Task to complete ▸
Set down each line of the listing exactly as it reads.

Data ▸
DFT results

At the r2SCAN+D3(BJ)-ATM level, BaInRh$_2$ in P6$_3$/mmc, hexagonal shows a formation energy of -0.38 eV/atom. At the MACE-MPA-0 (machine-learned potential) level, CdHg$_8$MgS$_8$Se$_2$ in C2, monoclinic shows a bulk modulus of 47 GPa.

Calculated properties

Within RPBE, adsorbed CH3 on clean TiN(100) (non-dissociative adsorption, θ = 0.86 nm⁻²) is found to have a shortest bond from adsorbate C to surface Ti of 2.21 Å. InMe3 adsorbed on bare C54-TiSi2(001) (non-dissociative adsorption, θ = 0.64 nm⁻²) was studied in optB88-vdW (remark: the thin slab distorts; the surface is metastable, as it has a lower form; at best metastable, as a reacted form is lower in r2SCAN+rVV10), where its shortest bond from adsorbate C to surface Ti equals 2.30 Å. a CCC adsorbate on γ-phase TiAl(110) with Al termination was studied in rev-vdW-DF2, where its shortest bond from adsorbate C to surface Ti equals 2.10 Å, its shortest bond from adsorbate C to surface Al equals 2.10 Å and its C-C bond length within the adsorbate equals 1.40 Å.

First-principles data

AlHS (P3m1) was studied in HSE06+D3, where its magnetic moment equals 0.0 μB per atom.
KLaO2 (R-3m) was studied in r2SCAN, quasi-harmonic to first order, where its mean linear thermal expansion at 300 K by r2SCAN equals 14.9 10⁻⁶/K, its mean linear thermal expansion from 300 to 1000 K by r2SCAN equals 15.8 10⁻⁶/K and its mean Grüneisen parameter at 300 K by r2SCAN equals 1.48.
elpasolite Rb$_{2}$NaScF$_{6}$ was studied in r2SCAN, of the electrons alone, at long wavelengths, where its refractive index equals 1.457 and its birefringence equals 0.000.
Na$_{2}$H(OH) (Cm, No. 8) was studied in DFT (PBEsol), where its largest longitudinal piezoelectric stress coefficient equals 1.08 C/m², its largest coupling of a longitudinal thickness vibration equals 30.1 %, its largest coupling of a shear thickness vibration equals 51.7 %, its largest transverse coefficient e31,f of a clamped film equals 1.65 C/m² and its largest harvesting figure e31,f²/ε equals 14.9 GPa.
Mg$_{4}$HfAl$_{3}$B$_{4}$ (P-6m2, No. 187) was studied in DFT (r2SCAN), where its computed band gap equals 0.0 eV.
Within DFT (r2SCAN), Zn$_{2}$Mo$_{3}$O$_{8}$ (R3m, No. 160) is found to have a volume of 12 Å³ per atom. In the lab, Zn2Mo3O8 (P63mc) shows a volume of 11.06 Å³/atom (293 K, diffraction).
Within DFT (r2SCAN), HgTaS$_{2}$ (Aem2, No. 39) (wavelength: 1100, thickness: 10) is found to have a contrast of the reflectance between polarisations at 1100 nm of 65 points.
Within Boltzmann equation in PET-OMat (on a structure that the potential relaxed and DFT didn't), TaVFe$_{2}$Sb$_{2}$ (P-4m2, No. 115) (temperature: 300) is found to have a mean lattice thermal conductivity at 300 K by the Boltzmann equation in a learned potential of 12.70 W/(m K), a lattice thermal conductivity in its best direction at 300 K by the Boltzmann equation in a learned potential of 15.10 W/(m K), a lattice thermal conductivity in its worst direction at 300 K by the Boltzmann equation in a learned potential of 7.90 W/(m K), a ratio of the best direction's lattice thermal conductivity to the worst's at 300 K by the Boltzmann equation in a learned potential of 1.92, a mean lattice thermal conductivity with one isotope of each element at 300 K by the Boltzmann equation in a learned potential of 12.80 W/(m K) and a mean width of the phonons, as a share of their frequency, at 300 K by the Boltzmann equation in a learned potential of 0.6 %.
Simulation summary

When orthorhombic SrV$_{3}$O$_{9}$ in C222$_{1}$ is calculated with DFT (r2SCAN), the formation energy from the elements is -2.5 eV atom⁻¹. When trigonal RaPb$_{2}$TeSe$_{2}$ in P$\bar{3}$m1 is calculated with r2SCAN+rVV10, the V/N is 34 Å³ per atom. When tetragonal AlTi$_{8}$Sn$_{7}$F$_{48}$ in P4/mmm is calculated with DFT (r2SCAN), the ρ is 2.94 g/cc, the formation energy ΔE$_{cp}$ relative to the most competing phases is 101 meV per atom and the cohesive energy per atom is 4.83 eV atom⁻¹. When an orthorhombic MgIrGe(101) slab in Pnma is calculated with DFT (r2SCAN), the r2SCAN molecular adsorption energy of H$_{2}$O is -1.13 eV. We ran r2SCAN, with faces that a learned potential relaxed and DFT didn't on Sc3Ni8Si4 in Fm-3m and found that its formation energy of a 5 nm nanoparticle from MLIP-relaxed slabs (no DFT relaxation) is -0.515 eV atom⁻¹. When triclinic Mn$_{2}$InSbO$_{6}$ in P1 is calculated with r2SCAN+U, the bulk elastic modulus is 142 GPa. We ran DFT (r2SCAN) on hexagonal MgWN$_{2}$ in P$\bar{6}$m2 and found that its formation energy from the elements is -1.0 eV atom⁻¹. When cubic Li$_{2}$CuSb in F$\bar{4}$3m is calculated with hybrid DFT (HSE06), the calculated minimum direct band gap is 1.79 eV and the ρ is 5.24 g/cc. When cubic IrAlGe in F$\bar{4}$3m is calculated with DFT (r2SCAN), the V/N is 17 Å³ per atom. We ran hybrid DFT (HSE06) on Mg2Sc2Sn2O9 in Pbcn and found that its formation energy from the elements is -2.6 eV atom⁻¹. We ran hybrid DFT (HSE06) on rhombohedral LiMg$_{2}$AlTeSe$_{3}$ in R$\bar{3}$m and found that its calculated minimum direct band gap is 2.26 eV. When a cubic IrPdGa$_{2}$(221) slab in Fm$\bar{3}$m is calculated with DFT (r2SCAN), the work function is 4.6 eV. When orthorhombic nickel(II) tellurite (NiTeO$_{3}$) in Pnma is calculated with r2SCAN+U, the magnetic moment per atom is 0.0 μB per atom. When Nd3SbTe3 in P213 is calculated with r2SCAN+rVV10, the bulk elastic modulus is 59 GPa. When a monoclinic Pt$_{2}$Zn(112) slab in P2/m is calculated with DFT (r2SCAN), the surface energy is 1.6 J m⁻². We ran DFT (r2SCAN) on cubic LiScPd$_{2}$ in Fm$\bar{3}$m and found that its V/N is 16 Å³ per atom.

Worked solution ▸
DFT results

At the r2SCAN+D3(BJ)-ATM level, BaInRh$_2$ in P6$_3$/mmc, hexagonal shows a formation energy of -0.38 eV/atom. At the MACE-MPA-0 (machine-learned potential) level, CdHg$_8$MgS$_8$Se$_2$ in C2, monoclinic shows a bulk modulus of 47 GPa.

Calculated properties

Within RPBE, adsorbed CH3 on clean TiN(100) (non-dissociative adsorption, θ = 0.86 nm⁻²) is found to have a shortest bond from adsorbate C to surface Ti of 2.21 Å. InMe3 adsorbed on bare C54-TiSi2(001) (non-dissociative adsorption, θ = 0.64 nm⁻²) was studied in optB88-vdW (remark: the thin slab distorts; the surface is metastable, as it has a lower form; at best metastable, as a reacted form is lower in r2SCAN+rVV10), where its shortest bond from adsorbate C to surface Ti equals 2.30 Å. a CCC adsorbate on γ-phase TiAl(110) with Al termination was studied in rev-vdW-DF2, where its shortest bond from adsorbate C to surface Ti equals 2.10 Å, its shortest bond from adsorbate C to surface Al equals 2.10 Å and its C-C bond length within the adsorbate equals 1.40 Å.

First-principles data

AlHS (P3m1) was studied in HSE06+D3, where its magnetic moment equals 0.0 μB per atom.
KLaO2 (R-3m) was studied in r2SCAN, quasi-harmonic to first order, where its mean linear thermal expansion at 300 K by r2SCAN equals 14.9 10⁻⁶/K, its mean linear thermal expansion from 300 to 1000 K by r2SCAN equals 15.8 10⁻⁶/K and its mean Grüneisen parameter at 300 K by r2SCAN equals 1.48.
elpasolite Rb$_{2}$NaScF$_{6}$ was studied in r2SCAN, of the electrons alone, at long wavelengths, where its refractive index equals 1.457 and its birefringence equals 0.000.
Na$_{2}$H(OH) (Cm, No. 8) was studied in DFT (PBEsol), where its largest longitudinal piezoelectric stress coefficient equals 1.08 C/m², its largest coupling of a longitudinal thickness vibration equals 30.1 %, its largest coupling of a shear thickness vibration equals 51.7 %, its largest transverse coefficient e31,f of a clamped film equals 1.65 C/m² and its largest harvesting figure e31,f²/ε equals 14.9 GPa.
Mg$_{4}$HfAl$_{3}$B$_{4}$ (P-6m2, No. 187) was studied in DFT (r2SCAN), where its computed band gap equals 0.0 eV.
Within DFT (r2SCAN), Zn$_{2}$Mo$_{3}$O$_{8}$ (R3m, No. 160) is found to have a volume of 12 Å³ per atom. In the lab, Zn2Mo3O8 (P63mc) shows a volume of 11.06 Å³/atom (293 K, diffraction).
Within DFT (r2SCAN), HgTaS$_{2}$ (Aem2, No. 39) (wavelength: 1100, thickness: 10) is found to have a contrast of the reflectance between polarisations at 1100 nm of 65 points.
Within Boltzmann equation in PET-OMat (on a structure that the potential relaxed and DFT didn't), TaVFe$_{2}$Sb$_{2}$ (P-4m2, No. 115) (temperature: 300) is found to have a mean lattice thermal conductivity at 300 K by the Boltzmann equation in a learned potential of 12.70 W/(m K), a lattice thermal conductivity in its best direction at 300 K by the Boltzmann equation in a learned potential of 15.10 W/(m K), a lattice thermal conductivity in its worst direction at 300 K by the Boltzmann equation in a learned potential of 7.90 W/(m K), a ratio of the best direction's lattice thermal conductivity to the worst's at 300 K by the Boltzmann equation in a learned potential of 1.92, a mean lattice thermal conductivity with one isotope of each element at 300 K by the Boltzmann equation in a learned potential of 12.80 W/(m K) and a mean width of the phonons, as a share of their frequency, at 300 K by the Boltzmann equation in a learned potential of 0.6 %.
Simulation summary

When orthorhombic SrV$_{3}$O$_{9}$ in C222$_{1}$ is calculated with DFT (r2SCAN), the formation energy from the elements is -2.5 eV atom⁻¹. When trigonal RaPb$_{2}$TeSe$_{2}$ in P$\bar{3}$m1 is calculated with r2SCAN+rVV10, the V/N is 34 Å³ per atom. When tetragonal AlTi$_{8}$Sn$_{7}$F$_{48}$ in P4/mmm is calculated with DFT (r2SCAN), the ρ is 2.94 g/cc, the formation energy ΔE$_{cp}$ relative to the most competing phases is 101 meV per atom and the cohesive energy per atom is 4.83 eV atom⁻¹. When an orthorhombic MgIrGe(101) slab in Pnma is calculated with DFT (r2SCAN), the r2SCAN molecular adsorption energy of H$_{2}$O is -1.13 eV. We ran r2SCAN, with faces that a learned potential relaxed and DFT didn't on Sc3Ni8Si4 in Fm-3m and found that its formation energy of a 5 nm nanoparticle from MLIP-relaxed slabs (no DFT relaxation) is -0.515 eV atom⁻¹. When triclinic Mn$_{2}$InSbO$_{6}$ in P1 is calculated with r2SCAN+U, the bulk elastic modulus is 142 GPa. We ran DFT (r2SCAN) on hexagonal MgWN$_{2}$ in P$\bar{6}$m2 and found that its formation energy from the elements is -1.0 eV atom⁻¹. When cubic Li$_{2}$CuSb in F$\bar{4}$3m is calculated with hybrid DFT (HSE06), the calculated minimum direct band gap is 1.79 eV and the ρ is 5.24 g/cc. When cubic IrAlGe in F$\bar{4}$3m is calculated with DFT (r2SCAN), the V/N is 17 Å³ per atom. We ran hybrid DFT (HSE06) on Mg2Sc2Sn2O9 in Pbcn and found that its formation energy from the elements is -2.6 eV atom⁻¹. We ran hybrid DFT (HSE06) on rhombohedral LiMg$_{2}$AlTeSe$_{3}$ in R$\bar{3}$m and found that its calculated minimum direct band gap is 2.26 eV. When a cubic IrPdGa$_{2}$(221) slab in Fm$\bar{3}$m is calculated with DFT (r2SCAN), the work function is 4.6 eV. When orthorhombic nickel(II) tellurite (NiTeO$_{3}$) in Pnma is calculated with r2SCAN+U, the magnetic moment per atom is 0.0 μB per atom. When Nd3SbTe3 in P213 is calculated with r2SCAN+rVV10, the bulk elastic modulus is 59 GPa. When a monoclinic Pt$_{2}$Zn(112) slab in P2/m is calculated with DFT (r2SCAN), the surface energy is 1.6 J m⁻². We ran DFT (r2SCAN) on cubic LiScPd$_{2}$ in Fm$\bar{3}$m and found that its V/N is 16 Å³ per atom.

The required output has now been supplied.